Economic downturns are wrenching, but eventually cyclical. Nuclear proliferation is more difficult to reverse, creating the permanent prospect of massive miscalculation and tragedy. America's next leader may be known to history as the president who had to deal with Iran.
This topic received glancing attention in the second presidential debate. Barack Obama called a nuclear Iran "unacceptable." John McCain said this would raise the prospect of "a second Holocaust." But neither man seriously confronted the choices ahead.
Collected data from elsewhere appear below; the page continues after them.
Computed values

| Compound | Space group | System | Theory | Result | observed |
|---|---|---|---|---|---|
| WMo3N4 | P-3m1 | -1.5% strain applied along the [0001] axis | PET-MAD-S 1.6 (machine-learned potential) | cell volume per atom 9.9 A^3/atom | - |
| NaAgSe | Pmmm | at 15 GPa | LDA (VWN) | density of electronic states g(E) within roughly 0.2 eV on either side of the Fermi level 0.270 states/eV per atom | - |
| zinc-blende AlP | F-43m | - | GW (G0W0 from PBE) | calculated VBM–CBM gap 2.38 eV | band gap = 2.45 eV (zincblende, 298 K, indirect) |
| MgZn3O4 | P3m1 | biaxial ε_∥ = +0.5%, (0001) plane | DFT-PBE | ΔE vs. the undeformed cell 0.351 meV/atom; average in-plane stress (tensile positive) 1.028 GPa | - |
| B2 YRh | Pm-3m | at 2 GPa | DFT (LDA) | cell volume per atom 18.6 A^3/atom | YRh (Pm-3m) at ambient pressure: volume = 19.77 Å³/atom (diffraction) |
| Hf5CN4 | R-3m | biaxial ε_∥ = +0.75%, (0001) plane | DFT (LDA) | cell volume per atom 11.4 A^3/atom | - |
| Ga2NP | P3m1 | - | DFT-PBE | density of electronic states g(E) within roughly 0.2 eV on either side of the Fermi level 0.081 states/eV per atom | - |
| In2GaN3 | Cm | - | DFT-PBEsol | cell volume per atom 14.0 A^3/atom | - |
| Mg2HgSeTe2 | P3m1 | - | WC | electron effective mass 0.09 m₀ | - |
| ZrPtS4 | P2/m | - | PBE+D3(BJ) | cell volume per atom 19.7 A^3/atom | - |
| SbNbP2Cl2 | P-6m2 | at the lattice parameters of SbVP2Cl2 | PBE+D3(BJ) | density of electronic states g(E) within roughly 0.2 eV on either side of the Fermi level 0.626 states/eV per atom | - |
| Mn2Rh2SbPb3 | Pm | - | RPBE | magnetic moment per atom 0.00 μ_B/atom | - |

First-principles data

At the hybrid DFT (HSE06) level, the (11-20) face of trigonal LiTl2GaF6 in P-3m1 (thickness t = 11.7 Å) shows a surface energy γ of 0.07 J m⁻².
According to hybrid DFT (HSE06), the (110) face of orthorhombic Sb2OS2 in Cmc21 (thickness t = 11.1 Å) has an electron affinity of 3.83 eV.
According to DFT-PBEsol, the (100) face of tetragonal YZnSn2 in P4/nmm (thickness t = 8.6 Å) has an E_vac − EF of 3.90 eV.
According to MS-B86bl, a neutral Sr-on-Ca antisite in SrCaAuSi3 in Fmmm (24-atom cell) has a density of states N(E) averaged over approximately EF ± 0.4 eV of 0.203 states/eV per atom.
At the DFT-PBEsol level, a substitutional hafnium impurity at the tungsten site (Hf_W) in tetragonal Ta3W in P4/mmm (sublattice concentration 1/8) shows a substitutional energy of 0.55 eV.
At the DFT-PBEsol level, triclinic ScMg2Cu2 in P-1 shows a V/N of 18.1 A^3/atom.
At the DFT-PBEsol level, a (010)-cut slab of RhCu5 (thickness ≈ 7 Å) shows an E_vac − EF of 4.85 eV.
According to vdW-DF-C09, a substitutional titanium impurity at the vanadium site (Ti_V) in tetragonal HfV2WO10 in P4 (sublattice concentration 1/4) (remark: doubtful: the run may have ended in a false, metastable or unconverged electronic or spin state) has a total spin magnetic moment of the cell of 0.180 μB and a largest on-site spin moment of 0.049 μB.
According to r²SCAN+SOC, the (10-11) face of rhombohedral ZrTa2Ir2Ga2 in R-3m (thickness t = 7.4 Å) has a density of states N(E) averaged over approximately EF ± 0.2 eV of 0.658 states/eV per atom.
At the DFT-PBEsol level, the (110) face of cubic TaMn2Si in Fm-3m (thickness t = 4.1 Å) shows an average distance from each atom to its closest neighbor of 2.439 Å, a film thickness t from the outermost nuclear positions of 2.301 Å and a shortest nearest-neighbor distance of 2.437 Å.
According to mBEEF, a (001)-cut slab of MgRhZn (≈14-Å-thick layer, indices in the ordered crystal's lattice basis) has an E_vac − EF of 3.93 eV.
According to DFT (r2SCAN), the (101) face of tetragonal Ca4PdAg in P4/mcc (thickness t = 9.5 Å) has an average distance from each atom to its closest neighbor of 2.950 Å, a film thickness t from the outermost nuclear positions of 8.170 Å and a shortest nearest-neighbor distance of 2.814 Å.
At the DFT-PBEsol level, a substitutional barium impurity at the lanthanum site (Ba_La) in monoclinic La2YLuO6 in P21/c (sublattice concentration 1/8) shows a cell parameter a of 5.842 Å, a unit-cell parameter b of 6.015 Å, a unit cell dimension c of 10.23 Å, an average distance from the impurity site to the 6 nearest atoms of 2.744 Å and a change in cell volume per atom of 0.880 %.
According to hybrid DFT (HSE06), a (110)-cut slab of Sc2RuIr (≈9 Å thick, Ir → Co substitution at the outermost Ir sites) has a theoretical energy gap of 0.00 eV.
At the DFT-PBEsol level, a substitutional carbon impurity at the nitrogen site (C_N) (site 3 of 6) in trigonal TaW2N3 in P3m1 (sublattice concentration 1/24) shows a substitutional energy of 1.53 eV.
According to MS-PBEl, the (001) surface of CaV2O6 in C2/c (5.6 Å film) has an electron affinity of 5.10 eV.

[PET-MAD-S 1.6 (machine-learned potential)] Rb2Te (Fm-3m), on the lattice of Rb2Se (remark: without LO-TO splitting): highest zone-center phonon frequency = 117 cm-1
[DFT-PBE] NiAs-type PtSb, (112̄0) in-plane biaxial strain of -2% (remark: without LO-TO splitting): highest zone-center phonon frequency = 196 cm-1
| compound | symmetry | functional | result |
|---|---|---|---|
| MgHfNi2 | P4/mmm | r²SCAN | unscreened free-carrier plasma energy ħω_p 5.82 eV; minimum principal-axis bare plasma energy ħω_p,min 5.72 eV; lowest plasmon energy ħω_pl 12.66 eV; quasi-static Q_LSPR (−ε1/ε2) at 633 nm 0.02; opaque-surface solar absorptance α_sol 41 %; light transmittance τv of a 10 nm layer 38 % |
| Sn5Ni5Zr4Sc | R3m | r²SCAN | spectral reflectance R(λ) at 450 nm 49 %; spectral reflectance R(λ) at 550 nm 45 %; spectral reflectance R(λ) at 633 nm 48 %; spectral reflectance R(λ) at 650 nm 49 % |
| Y8Te3Se3S | R-3m | r2SCAN+rVV10 | yttrium 4d density of states at the Fermi energy per eV per yttrium atom 0.53; tellurium 5s density of states at the Fermi energy per eV per tellurium atom 0.006; tellurium 5p density of states at the Fermi energy per eV per tellurium atom 0.045; selenium 4p density of states at the Fermi energy per eV per selenium atom 0.039; sulfur 3p density of states at the Fermi energy per eV per sulfur atom 0.032 |
| SnInScCl6 | P312 | r2SCAN+rVV10 shifted to the HSE06 gap | ordinary index no at 589 nm (E ⊥ c) 2.10; refractive index along the c axis at 589 nm 2.01 |
| Ag2Pd6La3 | Im-3m | r²SCAN | E_form -0.68 eV/atom |
| Au2Rb4SbP | Amm2 | r2SCAN+rVV10 | stiffness matrix element C44 2.9 GPa; stiffness matrix element C55 15.6 GPa; stiffness matrix element C66 4.6 GPa |
| PdRa4 | P2/m | r2SCAN+rVV10 | mean Bader effective charge QB of Ra 0.44 e; mean Bader effective charge QB of Pd -1.76 e |
| Zn2PtY | Cmcm | r²SCAN | average atomic basin volume of yttrium from Bader analysis 15.3 Å³; average atomic basin volume of platinum from Bader analysis 25.1 Å³; average atomic basin volume of zinc from Bader analysis 16.1 Å³ |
RPBE ΔSCF on r2SCAN+rVV10 geometries run on Ru(0001)-(2×2) with 0.25 ML of O in hcp sites, surface Ru atom (bonded to O and 9 Ru, and to I of the adsorbate; 1.1 Å below the adsorbate-free surface's top heavy atom; one of 3 alike) beside intact adsorbed TiI4, coverage 0.99 per nm² (remark: its lab check passed, but had no case like this; partly dissociated, with a bond stretched by over 18%; at best metastable, as a reacted form is lower; a bond of the surface opens) finished: Ru 3d5/2 core-level binding energy relative to EF (calibrated against one experimental peak) = 280.11 eV, EB(Ru 3d5/2) − EB(substrate Ru 3d5/2) = 0.12 eV
r2SCAN ΔSCF on r2SCAN+rVV10 geometries run on clean RuAl(110) slab, surface Ru atom (bonded to 6 Al and 4 Ru, and to O of the adsorbate; level with the adsorbate-free surface's top heavy atom) beside intact adsorbed HCOOH, coverage 1.00 per nm² (remark: its lab check passed, but had no case like this; its calibration, in a metal, may not carry over; at best metastable, as a reacted form is lower) finished: Ru 3d5/2 core-level binding energy relative to EF (calibrated against one experimental peak) = 278.66 eV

Days earlier, at an event at the Nixon Center here, the former chief weapons inspector for the United Nations, David Kay, delivered a bleak assessment of Iranian capabilities and intentions. The Iranian regime, he argues, is about 80 percent of the way toward its nuclear goals -- perhaps two to four years from "effective, deployable weapons."
Kay believes that the reaction to this threat by both political parties is unrealistic. By simply saying a nuclear Iran is unacceptable, America is set up for a choice between "suicide" (a disastrous military attack on Iran) and "humiliation" (a galling acceptance of the unacceptable). Instead, Kay calls for a new round of "skillful diplomacy" to convince Iran to stop at what he calls "virtual capability" -- a global recognition that it could produce nuclear weapons in short order, without all the drawbacks caused by actually producing those weapons.
But this would be the third major attempt at diplomacy, not the first. Russia has offered Iran enriched nuclear material for use in its civilian nuclear plants in exchange for abandoning its fuel enrichment program. Iran refused, demonstrating, at the least, that it wants the technical know-how -- the "breakout capability" -- to produce nuclear weapons. The Bush administration has offered direct, face-to-face talks with Iran if it would merely suspend (not abandon) its enrichment program. This also has been turned down. Another diplomatic effort -- perhaps offering normalized relations and the lifting of sanctions in exchange for Iran's full cooperation -- might further isolate Iran if it refuses the deal. But even many supporters of such an initiative admit Iran is likely to refuse.
So Kay seems resigned to a policy of containment -- holding Iran directly responsible if it transfers nuclear weapons to terrorists, providing nuclear guarantees to our friends in the region so they don't feel pressured to develop their own. Past nuclear proliferation to nations such as France and India, he argues, proved less destabilizing than many first feared.